That is correct. Every time this comes up I like to spark a debate over what I perceive as the uselessness of referring to an "instruction set architecture" because that is a bullshit, meaningless term and has been ever since we started making CPUs whose external instructions are decomposed into RISC micro-ops. You could switch out the decoder, leave the internal core completely unchanged, and have a CPU which speaks a different instruction set. It is not an instruction set architecture. That's why the architectures themselves have names. For example, K5 and up can all run x86 code, but none of them actually have logic for each x86 instruction. All of them are internally RISCy. Are they x86-compatible? Obviously. Are they internally x86? No, nothing is any more.

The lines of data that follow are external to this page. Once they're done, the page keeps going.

Calculated properties

AlMoO4 (space group Cmmm); r²SCAN+U (remark: without scattering by spins); a-axis lattice thermal conductivity κ_lat at 300 K (r2SCAN+U, phonon BTE) 23.21 W/m·K; lattice thermal conductivity along the b axis at 300 K (BTE, r2SCAN+U) 18.26 W/m·K; c-axis lattice thermal conductivity at 300 K from the Boltzmann transport equation with r2SCAN+U 23.87 W/m·K; lattice thermal conductivity along the most conductive direction at 300 K (BTE, r2SCAN+U) 23.87 W/m·K; directionally averaged isotopically pure lattice thermal conductivity κ_lat at 300 K from the Boltzmann transport equation with r²SCAN+U 22.45 W/m·K
MnAl₂O₄ (space group P4₁22, No. 91); r²SCAN+U (remark: without scattering by spins); a-axis lattice thermal conductivity κ_lat at 300 K (r2SCAN+U, phonon BTE) 16.76 W/m·K; lattice thermal conductivity along the b axis at 300 K (BTE, r2SCAN+U) 16.76 W/m·K; c-axis lattice thermal conductivity at 300 K from the Boltzmann transport equation with r2SCAN+U 18.36 W/m·K; lattice thermal conductivity along the most conductive direction at 300 K (BTE, r2SCAN+U) 18.36 W/m·K; directionally averaged isotopically pure lattice thermal conductivity κ_lat at 300 K from the Boltzmann transport equation with r²SCAN+U 17.30 W/m·K
LiNiCr(PO4)2 (space group Pmn21); r²SCAN+U (remark: without scattering by spins); a-axis lattice thermal conductivity κ_lat at 300 K (r2SCAN+U, phonon BTE) 10.96 W/m·K; lattice thermal conductivity along the b axis at 300 K (BTE, r2SCAN+U) 7.49 W/m·K; c-axis lattice thermal conductivity at 300 K from the Boltzmann transport equation with r2SCAN+U 10.77 W/m·K; lattice thermal conductivity along the most conductive direction at 300 K (BTE, r2SCAN+U) 10.96 W/m·K; directionally averaged isotopically pure lattice thermal conductivity κ_lat at 300 K from the Boltzmann transport equation with r²SCAN+U 9.83 W/m·K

{"formula": "Sc4CaO6", "sg": "Cmcm", "xc": "r2SCAN", "mean atomic volume [A^3/atom]": 11.6}
{"formula": "Bi3Pt2", "sg": "R-3c", "xc": "r2SCAN", "heat of formation [eV per atom]": -0.21}
{"formula": "Mg3SiSe", "sg": "R-3m", "xc": "r2SCAN+rVV10", "B_0 [GPa]": 47}
{"formula": "La3BN", "sg": "Pnma", "case": "(1 2 1) facet", "xc": "r2SCAN", "E_vac − E_F [eV]": 2.43}
{"formula": "W2LaSr2N6", "sg": "I4/mmm", "xc": "r2SCAN", "D_calc [g cm⁻³]": 7.84, "E_hull (compound itself excluded from the hull) [meV atom⁻¹]": -43, "atomization energy per atom [eV per atom]": 5.95, "density of states at the Fermi level [per eV per atom]": 0.10}
{"formula": "GaFe", "sg": "P6/mmm", "xc": "r2SCAN", "heat of formation [eV per atom]": -0.12}
{"formula": "RuTiBiO6", "sg": "P312", "xc": "HSE06", "computed energy band gap [eV]": 1.35}
{"formula": "AgScC2O6", "sg": "R-3", "xc": "r2SCAN+rVV10", "B_0 [GPa]": 87}
{"formula": "Cr3MoGe4", "sg": "R3", "xc": "PBEsol", "B_0 [GPa]": 175}
{"formula": "InBa4O", "sg": "Cmcm", "xc": "rev-vdW-DF2", "D_calc [g cm⁻³]": 5.17, "E_hull (compound itself excluded from the hull) [meV atom⁻¹]": 58, "density of states at the Fermi level [per eV per atom]": 0.44}
{"formula": "RbCd2AlTe4", "sg": "I-42m", "xc": "HSE06", "computed direct gap E_g^dir [eV]": 0.74, "computed band gap in the presence of spin-orbit coupling [eV]": 0.56}
{"formula": "Er2TeSe2", "sg": "Immm", "xc": "the study of doping limits (r2SCAN+rVV10, against HSE06's band edges)", "depth of the n-type pinning level below the bottom of the conduction band [eV]": -0.57, "p-type doping limit above the VBM [eV]": 0.40, "lower of the two doping limits, each measured into the gap from its band edge [eV]": -0.57}
{"formula": "TaRhPb2O6", "sg": "Fm-3m", "case": "(2 1 0) facet", "xc": "r2SCAN", "remark": "may be polar", "surface energy γ [J/m2]": 1.23}
{"formula": "GdMg3BeB7F32", "sg": "P1", "xc": "r2SCAN+rVV10", "heat of formation [eV per atom]": -3.38}
{"formula": "Ga2Se3", "sg": "P61", "xc": "r2SCAN", "heat of formation [eV per atom]": -0.70, "measured": "Ga2Se3 (cubic, F-43m): formation enthalpy = -408.8 kJ/mol (298 K)"}
{"formula": "PtZrGe", "sg": "Pnma", "xc": "r2SCAN", "D_calc [g cm⁻³]": 11.60, "E_hull (compound itself excluded from the hull) [meV atom⁻¹]": 60, "atomization energy per atom [eV per atom]": 6.14, "density of states at the Fermi level [per eV per atom]": 0.07}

This same myth keeps being repeated by people who don't really understand the details on how processors internally work.
You cannot just change the decoder, the instruction set affect the internals a lot:
1) Condition handling is totally different on different instruciton sets. This affect the banckend a lot. X86 has flags registers, many other architectures have predicate registers, some predicate registers with different conditions.
2) There are totally different number of general purpose and floating point registers. The register renamer makes this a smaller difference, but then there is the fact that most RISC's use same registers for both FPU and integer, X86 has separate registers for both. And this totally separates them, the internal buses between the register files and function units in the processor are done very differently.
3) Memory addressing modes are very different. X86 still does relatively complex address calculations on single micro-operation, so it has more complex address calculation units.
4) Whether there are operations with more than 2 inputs, or more than 1 output has quite big impact on what kind of internal buses are needed, how many register read and write ports are needed.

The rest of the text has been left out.